Monthly Archives: February 2014

An Ordinary November Day

An Ordinary November Day

“Women are still in emotional bondage as long as we need to worry that we might have to make a choice between being heard and being loved.” ― Marianne Williamson, A Woman’s Worth

One plain ordinary day in November can change you forever.  You can have dinner; sit down to once again dull that rational part of your brain with mindless television, and it can happen.  Your life can change forever.

I am the same me that I was in the October, the same me I was when I was forty eight, the same me I was last week.  Aren’t I?  No, I don’t feel the same now, not at all.

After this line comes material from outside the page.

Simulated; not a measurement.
{"formula": "CrPSe", "space_group": "P2_13", "property": "electric field gradients and quadrupole couplings", "method": {"name": "r²SCAN", "program": "dft", "known_error": "In our tests on 74 crystals, none a known magnet or with a U, 83 quadrupole couplings lay typically 10% from the measured ones, but small ones can be far off, and in four salts with nearly degenerate d orbitals Fe's Mössbauer splittings were mostly 1.6 to 3 times too large."}, "notes": ["The gradients are for atoms at rest. Vzz is the tensor's principal value of largest size. A coupling is the size of eQVzz/h, for the isotope's tabulated quadrupole moment Q (Stone, IAEA, INDC(NDS)-0833, 2021).", "The gradients are those of the magnetic state, whose order, uneven filling of the orbitals or slight distortion can give a site a gradient or an asymmetry that the structure's symmetry forbids. Where it makes a site's atoms differ, the largest is given. An NQR line leaves out the hyperfine field of that order, which would split it.", "The remaining notes are on the crystal's structure and ground state.", "r²SCAN can choose the wrong magnetic order, or give one to a crystal that really has none."], "caution": "The crystal's structure or ground state is in some doubt; see the notes after the results.", "values": {"sites": {"Cr": {"Vzz_1e21_V_per_m2": -0.137, "asymmetry": 0.0, "Vzz_axis": "along ⟨111⟩", "isotope": "53Cr", "quadrupole_coupling_size_MHz": 0.496, "highest_NQR_line_MHz": 0.248}, "P": {"Vzz_1e21_V_per_m2": 13.5, "asymmetry": 0.0}, "Se": {"Vzz_1e21_V_per_m2": 26.9, "asymmetry": 0.0}}}, "structure": {"cell": {"a": 5.988}, "sites": [["Cr", "4a", 0.0115, 0.0115, 0.0115], ["P", "4a", 0.6106, 0.6106, 0.6106], ["Se", "4a", 0.3888, 0.3888, 0.3888]], "relaxed_in": "r²SCAN", "starting_structure": "a calculated one from the Alexandria database"}, "ground_state": {"method": "r²SCAN", "program": "dft", "energy_above_hull_meV_per_atom": 73, "magnetic_order": "ferromagnetic"}, "notes_on_the_results": {"notes": ["Among the atoms of Cr, Vzz lies along 4 different directions.", "By Löwdin's projections, Cr's d orbitals hold 4.79 electrons, and dxy + dx²−y² − (dxz + dyz)/2 − dz² is −0.02, with z along the axis of Vzz. These counts move charge from anions to cations, so they compare only between sites with like neighbours, and to about 0.03 electron. A positive imbalance makes Vzz more positive, but uneven p orbitals, which aren't counted, often outweigh it.", "The remaining notes are on the crystal's structure and ground state.", "Without a U, the gap in r²SCAN of a compound with moments on an open d shell can be several times too narrow."]}, "run_times": {"this_property": ["r²SCAN single point with electric field gradients (12 atoms, 250 k-points, spin-polarised): 57 s on 4 vCPUs (Intel Xeon).", "r²SCAN single point (12 atoms, 250 k-points, spin-polarised): 2.1 min on 4 vCPUs (Intel Xeon).", "Together these used 12 vCPU-minutes."]}}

I remember October, back when I was me.  I was out in the garden late in the afternoon when a colossal gust of wind whipped around me and almost tossed me into the pool. The evening was sooo perfect, the late sun shimmering on the water and that burgundy coleus smiling up at me.  I looked out toward the buoyant elephant ears waving back and forth.  Seeing the wind’s effect on the pool, I attempted to catch the scene with my new camera, the only one I’ve had that requires thinking. (A little late in life to start that habit.)

As I focused on the picture I wondered if that particular gust of wind had ever washed over me before. Where does it go? How far does that same gust of wind travel?  Does it circle around to the other side of the world and then come back?  Did that delightful Massaman curry scent from dinner a couple weeks ago just float through London on its way back to Bryant Street in Edmond?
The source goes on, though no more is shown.